Let’s go back to the feisty writer premise we introduced in my last blog → Your job as a feisty writer is to:
Take the ego out and stay in creative motion.
Nowhere is this more important than in the submission process. Submitting to an agent, competition, or contest can be scary. It’s the moment of judgment. No more dreaming, plotting, editing, or shaping. Your submission will be followed with a clear “yes” or “no.” Having been on both sides of the game, I get it. I’ve been both the “submitter” and the “decider.” I’ve learned a lot being on both sides.

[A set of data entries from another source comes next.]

Q: What does ωB97M-V//ωB97X-D3(BJ) give for the gas-phase dissociative ionization e⁻ + Zr(O)H → ZrH⁺ + O + 2 e⁻ (remark: not checked against measurements; unsure, as CCSD(T) disagrees)?
A: The thermochemical threshold at 0 K is 14.29 eV.

Q: What does RPBE//rev-vdW-DF2 give for TiF4 on Si-terminated C54 TiSi2(111) with 8.8 preadsorbed Si atoms per nm² (periodic surface cell of 1.36 square nanometres) (remark: the same calculation in rev-vdW-DF2 missed its lab check on clean surfaces)?
A: The adsorption energy ΔE_ads (exothermic negative) is 0.14 eV and the adsorption energy penalty vs. the clean surface (positive = weaker binding) is 0.04 eV.

Task: estimate the r2SCAN ΔSCF result for an In atom (neighbours O at 2.11, 2.14, 2.14, 2.16 and 2.43 Å; H at 1.89 Å; nearest metal In at 3.23 Å; 1.89 Å from the defect) at interstitial H (charge -1; as H on metal; nearest metals In at 1.9 Å, In at 1.9 Å, In at 2.6 Å, In at 2.6 Å and In at 3.8 Å) in non-crystalline In2O3 (remark: not checked against measurements; a learned potential made the glass; usually not the lowest form at this charge; without the cell's charged background, about 0.2 eV higher per unit of positive charge).
Answer: EB(In 3d) − ⟨EB(In 3d, defect-free film)⟩ -0.28 eV

Q: What does rev-vdW-DF2//r2SCAN+rVV10 give for the etch step (*Si)2(*SiH)SiH + H(g) → (*Si)(*SiH)SiH2 + *Si• (H• breaking the Si-Si back bond) on Si(100)-(2×1), with one H on each dimer atom (1.18 nm² cell) (remark: not checked against measurements)?
A: The energy of the product relative to the separated reactants is -1.07 eV.

Q: What does r2SCAN give for an In atom (with a share of the trapped electrons; neighbours O at 2.12, 2.16, 2.29 and 2.34 Å; nearest metal In at 2.75 Å; 3.36 Å from the defect) at interstitial H (charge -1; as a hydroxyl; nearest metals Zn at 2.4 Å, Ga at 2.4 Å, Zn at 2.5 Å, In at 2.7 Å and In at 2.8 Å) in non-crystalline InGaZnO4 (remark: a learned potential made the glass; metals trap two of the electrons, and in HSE06 such forms are almost never as stable as charge +1)?
A: The ns(defect) − ns(no defect) within the same atom's sphere is 0.09.

Q: What does r2SCAN give for a Zn atom (bonded to 4 O; 2.61 Å from the defect) at an O vacancy (charge +2; the missing O was bonded to 4 Zn; nearest metals Zn at 2.2 Å, Zn at 2.3 Å, Zn at 2.5 Å, Zn at 2.6 Å and Zn at 2.7 Å) in a-In–Ga–Zn–O with cation ratio In:Ga:Zn = 1:3:6 (remark: not checked against measurements; a learned potential made the glass; without the cell's charged background, about 0.2 eV higher per unit of positive charge; with the core hole its sign may differ)?
A: The initial-state Zn 1s core-level binding energy shift relative to the Zn average in the defect-free film is 0.64 eV and the Zn 1s binding energy shift in the initial-state approximation, relative to the same atom without the defect is 0.83 eV.

Task: estimate the rev-vdW-DF2 result for the band of the bend of OH bonded to two Al (mixed with the bend of OH bonded to two Al and Hf; the higher in wavenumber of 2 such; 5 modes per cell) at the reacting site after the step O-H* + HfI4 → O-HfI3* + HI on OH-terminated α-Al2O3(0001) with 15.3 bridging OH nm⁻² (slab model with a cell area of 1.4 nm²) (remark: such values missed their lab check in r2SCAN+rVV10; the product may have lower forms).
Answer: intensity-weighted mean harmonic frequency 880 cm⁻¹

Q: What does rev-vdW-DF2 give for an ordered monolayer of the thiol C4H10S (R-SH → RS* + H*, R = butyl, H* on a surface anion) on bare rutile TiO2(110) (Γ = 2.61 molecules nm⁻², 1/cell) (remark: this kind of calculation missed its lab check; sensitive to the slab's thickness; such tilts were far too large)?
A: The tail-group tilt (from surface normal) is 61 degrees.

Task: estimate the HSE06-D3//r2SCAN+rVV10 result for HF adsorbed on α-quartz SiO2(10-10) with 7.6 vicinal silanols per nm² (undissociated, 0.76 molecules/nm²) (remark: the same calculation in r2SCAN+rVV10 missed its lab check).
Answer: adsorbate binding energy Eb (more negative = stronger binding) -0.62 eV

Task: estimate the ωB97M-V/SMD//B3LYP-D4 with no outer waters result for aqueous [Hf(OH)(H2O)7]³⁺ (dodecahedral, singlet).
Answer: partial charge on Hf from IAO population analysis 1.81 e, average intrinsic atomic orbital (IAO) charge per coordinated water molecule 0.23 e, net IAO charge on coordinated hydroxide -0.41 e and net atomic charge of the most positive H from IAO population analysis 0.453 e

Task: estimate the ωB97M-V/SMD//B3LYP-D4 with no outer waters result for aqueous [CrF(OH)3(H2O)2]⁻ (octahedral, quartet).
Answer: HOMO energy level (E_HOMO) -9.037 eV, LUMO eigenvalue (state may have diffuse character) 0.738 eV, continuum solvation energy -386.1 kJ/mol and μ about the COM 6.37 D

Q: What does r2SCAN+rVV10//rev-vdW-DF2 give for CH2CO* → CH2C* + O* on Rh(111) (remark: the same calculation in rev-vdW-DF2 missed its lab check; the slab's lower magnetic state isn't used)?
A: The activation energy from the adsorbed reactant is 1.40 eV and the transition-state level on the energy profile, with the gas-phase reactant as zero is -0.68 eV.

Q: What does RPBE + transition-state theory with r2SCAN vibrations give for the Ni vacancy on Al-terminated D513 Ni2Al3(0001) (bulk-terminated, minimum-surface-energy termination) (remark: the same calculation in r2SCAN missed its lab check on pure metals' adatoms; this ideal face wouldn't be stable in equilibrium)?
A: The base-10 logarithm of the defect diffusion coefficient (cm²/s) at 300 °C is -16.5, the common logarithm of the surface mass-transport product δD (cm³/s) in stoichiometric material at 100 °C is -39.0, the common logarithm of the surface mass-transport product δD (cm³/s) in stoichiometric material at 300 °C is -28.2 and the common logarithm of the surface mass-transport product δD (cm³/s) in stoichiometric material at 400 °C is -25.2.

Q: What does LDA give for Be-Sn co-doped wurtzite AlN with 12.5% Be and 12.5% Sn on the cation sites (zero external stress, random alloy modelled by one Al36Be6Sn6N48 SQS)?
A: The static k value perpendicular to the c-axis at fixed strain is 9.37 and the static dielectric constant along c at fixed strain is 11.07.

Q: What does r2SCAN with semicore states give for an O atom (bonded to 2 Ga and 1 Zn at 1.88 to 1.91 Å) in a-In–Ga–Zn–O with cation ratio In:Ga:Zn = 1:4:1 (defect-free, melt-quenched sample 2) (remark: such values missed their lab check; a learned potential made the glass)?
A: The nuclear quadrupole coupling constant C_Q of ¹⁷O is 6.20 MHz.

Task: estimate the r2SCAN+rVV10 result for rock salt Al0.75Sc0.25N with Gd on 2.08% of the cation sites (stress-free, one quasi-random Al35Sc12GdN48 cell) (remark: this method missed its lab check).
Answer: ΔE relative to wurtzite 183.3 meV per formula unit

Q: What does ωB97M-V/SMD//B3LYP-D4 give for the cleavage of the Si–N bond of the silicon nitride cluster model Si(NHSiH3)(NH2)2-NHSiH3 by H3PO4 in aqueous solution (plus 3 explicit H2O, etchant conc. 1 M, proceeding associatively) (remark: this method missed its lab check)?
A: The electronic energy of the product complex relative to the isolated reactants is -133.5 kJ/mol.

Task: estimate the detailed balance with unit sticking on RPBE//rev-vdW-DF2 result for W(110) slab with adsorbed atomic I (remark: the same calculation in rev-vdW-DF2 missed its lab check on binding energies).
Answer: log10(kd/s⁻¹) for desorption at 200 °C -17.4, log10(kd/s⁻¹) for desorption at 300 °C -11.9 and log10(kd/s⁻¹) for desorption at 400 °C -8.1

Q: What does harmonic transition-state theory on optB88-vdW//rev-vdW-DF2 give for the reaction CH3CH2CH2* → CH3CHCH2* + H* on Si-terminated CoSi2(111) (remark: the same calculation in rev-vdW-DF2 missed its lab check on barriers)?
A: The log10 of the rate constant of the forward reaction in s⁻¹ at 200 °C is 1.3, the log10 of the rate constant of the forward reaction in s⁻¹ at 300 °C is 3.3, the log10 of the rate constant of the forward reaction in s⁻¹ at 400 °C is 4.7 and the log10 of the reverse reaction rate per site in s⁻¹ at unit coverages and 300 °C is 9.2.

Task: estimate the HSE06 (partly with r2SCAN force constants) + T-matrix and Boltzmann transport result for Co on C's site in 4H-SiC [P63mc] (4H polytype, quasi-cubic (k) C site, charge -1, Co relaxed off the site, like an interstitial beside a vacancy, no free-carrier scattering, 1e20 defects/cm³, 300 K, relaxation-time approximation) (remark: the same calculation in r2SCAN missed its lab check on dopants that give free carriers; the defect's scattering is probably a little low; from a small supercell, whose images affect the defect strongly).
Answer: frequency below which phonons contribute 50% of κL 2.4 THz and phonon mean free path (MFP) at which cumulative κ reaches 50% of the total 2100 nm

Q: What does scalar-relativistic r2SCAN give for an isolated Be⁰–Al⁰ atom pair (lowest electronic state found, unrestricted calculation)?
A: The ⟨S^2⟩ at 0.25 Å separation is 0.79, the ⟨S^2⟩ at 0.3 Å separation is 3.75, the ⟨S^2⟩ at 0.35 Å separation is 3.75, the ⟨S^2⟩ at 0.4 Å separation is 3.75, the ⟨S^2⟩ at 0.45 Å separation is 3.75 and the ⟨S^2⟩ at 0.5 Å separation is 3.75.

Q: What does HSE06 give for Mn on Si's site in zinc-blende SiGe [F-43m] (an ordered alloy, in its lowest form at each charge) (remark: it may have changed its form; not checked against measurements)?
A: The strain-induced shift in formation energy for the lowest-energy defect orientation, uniaxial stress along [110], -1% strain, q = -1, EF = E_VBM is -117 meV.

Task: estimate the HSE06 result for an extra F atom at the dangling bond of a C atom bound to three Si atoms in the vicinity of the Al2O3/4H-SiC(0001) interface (1.0 Å into the 4H-SiC from its (000-1) carbon-face interface with Al2O3 (interface 2)) (remark: one site in one model; the site was built around H, so may be tight; a lower structure may be missing; the passivant doesn't stay bonded at the defect; the defect moves or rebonds away from this site; not checked against measurements).
Answer: energy gain on capture of a free F atom (positive if bound) without change of the charge state -1 4.50 eV

Task: estimate the LDA on r2SCAN+rVV10 geometries result for a freestanding (101)-oriented tetragonal ZrO2 (P42/nmc) thin film with a thickness of 5 cation layers (hkl in the 3.6 × 3.6 × 5.2 Å cell setting, 1 H2O/45 Å² adsorbed on each face) (remark: not checked against measurements; sensitive to the arrangement of H).
Answer: abs. face-to-face vacuum-level offset 0.00 eV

But, to be honest, I have learned the most as someone who has had to judge the work of other writers.
Here’s what I can tell you that I have learned as the “decider.”
There are a certain amount of pieces that rise to the top–these we will call the finalists.
They are finalists because they are well written, have strong concepts and unique voices, and are polished. (You want to hone your craft until you find yourself in this arena. There is no short cut, just consistent joyful work on your craft.)
But, when looking at your pile of finalists, you are facing a crop of good stuff.
How do you decide on a winner?
The honest answer is that it’s subjective. Why one piece hits me and rises to the top is extraordinarily personal and sometimes unexplainable. And often it comes down to the mustard factor.
What is the mustard factor, you ask?
I was in a room with a group of movie producers, and we were in the process of casting.
All day long, actors came in to read for various parts.
Two equally talented actors came in for the same part. The first actor auditioned before lunch. He was on point, funny, and we were all impressed. Then lunch came, providing us with gourmet hot dogs with gourmet mustard. Said mustard got on the head producer’s tie. It happened to be an expensive silk tie he loved. And that put him in a bad mood.
In walked the second actor.
And guess what, he was awesome. On point, funny, and we were all impressed. (Maybe he was even a smidge more awesome than the first actor.) But, the producer who was making the ultimate decision was in a bad mood because of his damn soiled tie. No amount of talking it through could convince him that the second actor was as good as the first.
So the first actor was hired. From that point on, we referred to the subjectiveness of the deciders as “the mustard factor.”
Now don’t get me wrong–you still have to be awesome to get to that round. You need to be a finalist. So work your craft like mad. But don’t take every or any hit personally.
How to Be a Feisty Submitter
1. Make submitting part of your weekly or monthly schedule. Put contests or agent submissions on your “to do” list. (Go to Hope Clark’s fundsforwriters.com for awesome submission info.)
2. No need to talk about submissions with anyone, just do it.
3. Refine, refine, refine. If you are seeking an agent, keep refining that search or rewriting the query if you get feedback.
4. Submit to the same competitions even if you are rejected–especially the ones that offer feedback. Take the feedback. They will be impressed with your tenacity.
5. Run your own race. Do not compare yourself to anyone. Focus on improving your track record of submitting.
6. Live by the question: Are you better at submitting now that you were in the past? (Keep improving based on your answer.)
7. Reward yourself for submissions, not for wins.